James Hubbard, deputy chief for
state and private forestry with the Forest Service, said he wouldn't
comment for or against specific alternatives. But he said staying the
course isn't the answer.
“I would just say that this suppression
cost problem does need some type of a solution,” Hubbard said. “Whether
we pursue that through different alternatives, through pilot (projects)
that we test or through political solutions, one way or another, the
Forest Service needs some help solving this problem.”
“We can do
certain things about cost containment but that won't totally solve the
problem, I don't believe, because of the weather conditions and the
fuel accumulations that we're facing in those forests,” he said. “So
we're going to continue to spend a lot of money on suppression. And the
way it's happening now, it's consuming the Forest Service budget and
it's doing so at the detriment of other programs. So we need a
different scheme.”
The Forest Service spent $1.5 billion on
wildfire suppression last fire season, when 5 million acres burned,
Hubbard said. The agency has already implemented 57 cost-saving
recommendations, he said. “It's not like we've ignored the situation,
but it continues to grow.”
Decisions made by line officers on
how to approach a fire dictate the cost, Hubbard said. So this year the
Forest Service chief told line officers to use a more flexible approach
in deciding what resources to throw at fires.
“We want you to take the appropriate response,” Hubbard said. “It isn't the same in all situations.”

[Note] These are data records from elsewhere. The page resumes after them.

DFT results

According to DFT-LDA, tetragonal CsNa₄CuO₂Se (space group P4/mmm) has an atomic volume of 22.2 Å^3/atom.

At the SevenNet-l3i5 (machine-learned potential) level, pyrite-type PdN2 (space group Pa-3) shows an atomic volume of 11.2 Å^3/atom.

At the DFT-LDA level, rhombohedral SbB₄P₃As₂ (space group R3m) (at 6 GPa) shows an atomic volume of 13.9 Å^3/atom.

According to HSE, monoclinic Zr₂GaO (space group Cm) has an atomic volume of 15.8 Å^3/atom.

According to r²SCAN, monoclinic MgGe₄Se₅ (space group C2/m) has an atomic volume of 22.1 Å^3/atom.

According to GGA-PBEsol, Ti2O3 (space group Immm) has an atomic volume of 10.3 Å^3/atom. When Ti2O3 (R-3c) is measured, the volume is 10.44 Å³/atom (diffraction).

At the HSE level, monoclinic ordered Sn₂.₅Ge₀.₅C₂ (space group Cm) shows an atomic volume of 17.9 Å^3/atom.

According to GGA-PBEsol, ZnTe (space group P6422) (-1.2% biaxial strain in the (11-20) plane) has an atomic volume of 24.8 Å^3/atom. Measurements on unstrained ZnTe (F-43m) find a volume of 28.22 Å³/atom (diffraction).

Calculated properties

bare TiN(100), reaction MoOCl4 → MoOCl3* + Cl* at a full inhibitor layer of butylphosphonic acid (bound by BuPO3H2 → PC4H10O3* + ½ H2; 5.6 per nm²), 1.78 nm² cell, gas at 10 Pa by transition-state theory on r²SCAN+rVV10 (remark: not checked against measurements; a surface atom is drawn up, over an unknown barrier; each molecule is taken to wait as the bound ion; from a constrained structure, not a true saddle; its electronic state is in doubt; with estimated vibrations) → decadic logarithm of the reaction probability per incident molecule at 400 °C -40.8
bare W(110), reaction [CH3O3S]* + MoCl5 → Cl* + [CH3O3S]MoCl4* at a full inhibitor layer of methanesulfonic acid (bound by MeSO3H → CH3SO3* + ½ H2; 6.1 per nm²), 1.48 nm² cell, gas at 10 Pa by transition-state theory on r²SCAN+rVV10 (remark: not checked against measurements; each molecule is taken to wait as the bound ion; from a constrained structure, not a true saddle; with estimated vibrations) → decadic logarithm of the reaction probability per incident molecule at 400 °C -24.4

First-principles data

| compound | system | functional | remark | result |
|---|---|---|---|---|
| 2-atom Ru cluster on α-cristobalite SiO2(101) at 4.9 F nm⁻² | lowest heaped or upright form | r2SCAN+rVV10 | - | shortest intracluster Ru–Ru distance 2.10 angstrom; minimum distance to surface O atoms 2.60 angstrom; net Bader charge of the cluster 0.11 e; cluster net spin magnetic moment from Hirshfeld analysis 4.0 Bohr magnetons; adhesion energy of the cluster to the support, without cluster relaxation energy (positive = attractive) 0.47 eV |
| a 2-atom Ru cluster on Si(100)-(2×1), with one NH2 and one H on each dimer, and every NH2 on the same side of the row | lowest form found, including any reaction with the surface | r2SCAN+rVV10 | an atom lies within the surface; it reacts with the surface, and a lower structure may well be missing | shortest intracluster Ru–Ru distance 3.01 angstrom; minimum distance to surface Si atoms 2.18 angstrom; cluster net spin magnetic moment from Hirshfeld analysis 0.0 Bohr magnetons; adhesion energy of the cluster to the support, without cluster relaxation energy (positive = attractive) 8.83 eV |
| Ru_2 on clean Ti-terminated TiN(111) | lowest flat-lying form | PBEsol | includes a change of the slab's own moment; the slab's magnetism may be an artefact | shortest intracluster Ru–Ru distance 2.97 angstrom; minimum distance to surface Ti atoms 2.33 angstrom; net Bader charge of the cluster -1.97 e; cluster net spin magnetic moment from Hirshfeld analysis 0.0 Bohr magnetons; adhesion energy of the cluster to the support, without cluster relaxation energy (positive = attractive) 12.84 eV |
Crystal	Symmetry	System	Method	Remark	Result
LaSc3Se4O4	C2	-	HSE06	-	hole mass (harmonic mean over directions) 0.355 m_e
Ca3MgSe4	Imm2	-	MACE-MPA-0 (machine-learned potential)	-	shear modulus (Hill average) 14.36 GPa; Young's modulus (Hill average) 38.54 GPa; highest zone-centre vibration of the computed cell 228.7 cm⁻¹; Poisson's ratio (Hill average) 0.342; longitudinal speed of sound in a polycrystal 4.373 km/s; transverse speed of sound in a polycrystal 2.143 km/s
B3N2P	Imm2	+2.4% biaxial strain in the (100) plane	PBEsol	-	volume 8.0 Å³ per atom
cinnabar mercuric telluride	-	+1.2% shear strain between [11-20] and [0001]	MACE-MPA-0 (machine-learned potential)	-	energy relative to the unstrained cell 0.197 meV/atom; shear stress 0.158 GPa
SnSi3	Pmn21	-	GFN1-xTB (tight binding)	-	volume 24.1 Å³ per atom
LaYCN2O2	P3m1	at 10 GPa	HSE06	-	change in volume -7.126 %
YZrInGa	P4mm	on the lattice of ScZrInGa	TPSS	-	density of states within about 0.2 eV of the Fermi level 0.833 states/eV per atom
MgSc2Te4	R-3m	-	LDA	doubtful: it includes the strain energy of another functional's geometry	energy of formation -1.08 eV per atom
NaTlSeTe	I212121	-	SCAN+rVV10	doubtful: it includes the strain energy of another functional's geometry	energy of formation -0.52 eV per atom
CaZnOSe	P63mc	on the lattice of CaZnOS	DD-PBE0+SOC	-	calculated band gap 3.67 eV
LaCaCu2Ga2	P-3m1	-	PET-OMAD-S (machine-learned potential)	doubtful: it relaxed to a cell whose proportions differ from the given one's by over 8%; without LO-TO splitting	top optical phonon 184 cm⁻¹
Zr2PtS4Se2	C2/m	-	HSE06+D3(BJ)	doubtful	mean electron mass 0.40 electron masses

The agency will allow more fires not threatening lives or homes to burn, he said.
The
agency needs to examine public and private roles in the wildland-urban
interface, Hubbard said. He said the agency will consider sharing more
responsibilities with local fire districts in such areas. Issues such
as zoning, fire codes and encouraging homeowners to fireproof their
houses are better done by local officials, he said.

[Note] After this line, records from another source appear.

Formula; Space group; Theory; Result; experiment
Ca2Sb2O7; Imma; r2SCAN, quasi-harmonic to first order; "αV/3 at 300 K (r2SCAN) 7.52 10⁻⁶/K; mean linear CTE (300–1000 K, r2SCAN) 8.9 10⁻⁶/K; r2SCAN-calculated mean Grüneisen constant at 300 K 1.39; r2SCAN thermal pressure coefficient at 300 K 3.42 MPa/K"; linear thermal expansion coefficient = 9.07 10⁻⁶/K (298 to 1273 K, in situ high-temperature powder X-ray diffraction)
CuBS2; I-42d; strained cells' stresses (r2SCAN); longitudinal modulus M passed to AMSET 216 GPa; -
cubic Cu₂HfGa(3 3 1) slab; Fm-3m; r2SCAN; surface formation energy 1.7 J/m2; -
tetragonal CaYMg; P4/nmm; r2SCAN; magnetic moment per atom 0.0 μB per atom; -
rhombohedral Li₂NiMn₃O₈; R-3m; r2SCAN+U; mean atomic volume 10 Å^3/atom; -
tetragonal TaNi₆In; P4/mmm; r2SCAN; "crystal density 10.97 g/cm3; energy relative to the most stable decomposition products -13 meV per atom; cohesive energy 5.02 eV per atom; N(EF) 0.13 per eV per atom"; -
tetragonal CaIr₂Si₂; I4/mmm; time-dependent r2SCAN; energy of the dominant peak in the electron energy-loss spectrum from time-dependent DFT 20.7 eV; -
hexagonal Fe₆Si₂B; P-62m; Meep, on r2SCAN; "wire grid polarizer contrast ratio at 193 nm 25.8 dB; wire grid polarizer transmission (193 nm) 29 %"; -
CuCdAlTe3; Cm; Boltzmann equation in r2SCAN; "relative coherence contribution to the lattice thermal conductivity at 300 K (r2SCAN) 0.98 %; highest-to-lowest directional ratio of lattice thermal conductivity κl at 300 K obtained by solving the BTE with r2SCAN force constants 1.28; minimum principal component of κph(300 K) from the BTE at the r²SCAN level 4.89 W/m-K; mode-averaged phonon linewidth normalized by frequency at 300 K with the r2SCAN meta-GGA 1.5 %; orientation-averaged phonon thermal conductivity at 300 K from r²SCAN Boltzmann transport calculations 5.42 W/m-K"; -
kesterite-type Cu₂ZnGeSe₄; -; HSE06; theoretical Eg^dir 1.05 eV; band gap = 1.38 eV (powder, diffuse reflectance)
rhombohedral Pb₂Sn₂As₃; R-3m; rev-vdW-DF2; "crystal density 7.64 g/cm3; energy relative to the most stable decomposition products -15 meV per atom; N(EF) 0.30 per eV per atom"; -
monoclinic Ag₂NiMnO₄; P2/m; r2SCAN+U; "crystal density 6.93 g/cm3; energy relative to the most stable decomposition products -52 meV per atom"; -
Calculated properties

BaSrZrTiO6 in F-43m, No. 216 was studied in r2SCAN, where its bulk modulus equals 175 GPa.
Calculated properties

compound  space group  case  method  V/N [Å³ per atom]  measured
SnSi₂  Imma  at 2 GPa  r2SCAN  23.7  -
ZnCuIrSr  R3m  -1.5% uniaxial strain along [1-100]  PBEsol  20.6  -
BaSeSO₆  R3  +1.6% biaxial strain in the (0001) plane  PET-OMAD-S+D3(BJ) (machine-learned potential)  22.8  -
GaP  I4mm  -  HISS  17.7  GaP (F-43m): volume 20.24 Å³/atom (diffraction)
Zn₅MgSr  I-4m2  -  r2SCAN  18.4  -
tetragonal scheelite VBiO₄  -  +3% biaxial strain in the (110) plane  r2SCAN  13.2  unstrained VBiO4 (Pbcn): volume 13.51 Å³/atom (diffraction)
Ba2MgS2I2  I4/mmm  -  PET-OMat-S+D3(BJ) (machine-learned potential)  31.2  -
YCaNaF₆  P3  -  WC  12.0  -
Pb2Ge2STe3  R3m  +2.4% biaxial strain in the (0001) plane  PET-OMat-S (machine-learned potential)  30.6  -
hexagonal Pd₂Si  -  -  PBEsol  13.9  volume 13.94 Å³/atom (diffraction)
CdPSeS₂  C2/m  -  HSE06+D3  23.9  -
CoTa  Cmcm  -  BEEF-vdW  14.4  -
TlAgGeSe₄  I-4  -  PBEsol  25.7  -
α-Ti  P6₃/mmc  -  SevenNet-l3i5 (machine-learned potential)  17.4  volume 17.66 Å³/atom (diffraction)
GaCu₂Zr  Fm-3m  -  r2SCAN  14.8  -
Pt₂Ir₂Pb₄C₃N  Fmmm  -  SG4  18.4  -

“Suppression is a finance problem, a cost problem and a culture problem,” Hubbard said.
Other
cost-saving measures he cited include dispatching a principal
representative to large fires, using a new computer mapping program to
predict how fires will act and continuing to reduce the buildup of dry
brush and trees.
O'Toole said the Forest Service has had the
“wrong strategy” on hazardous fuels and that entire forests don't need
to be treated. Instead, only a 130-foot perimeter surrounding homes
needs to be treated.
Douglas Crandall, policy director of the
Society of American Foresters, disagreed. “Treatment makes a
difference, fuel makes a difference,” he said.
Crandall said the
Forest Service must be protected from political meddling. Lawmakers
from individual districts or states demand that the agency treat fires
there in a certain way and the agency often complies, he said.
Crandall also wants Congress to allow pilot projects around the country to see how some of the alternative ideas work.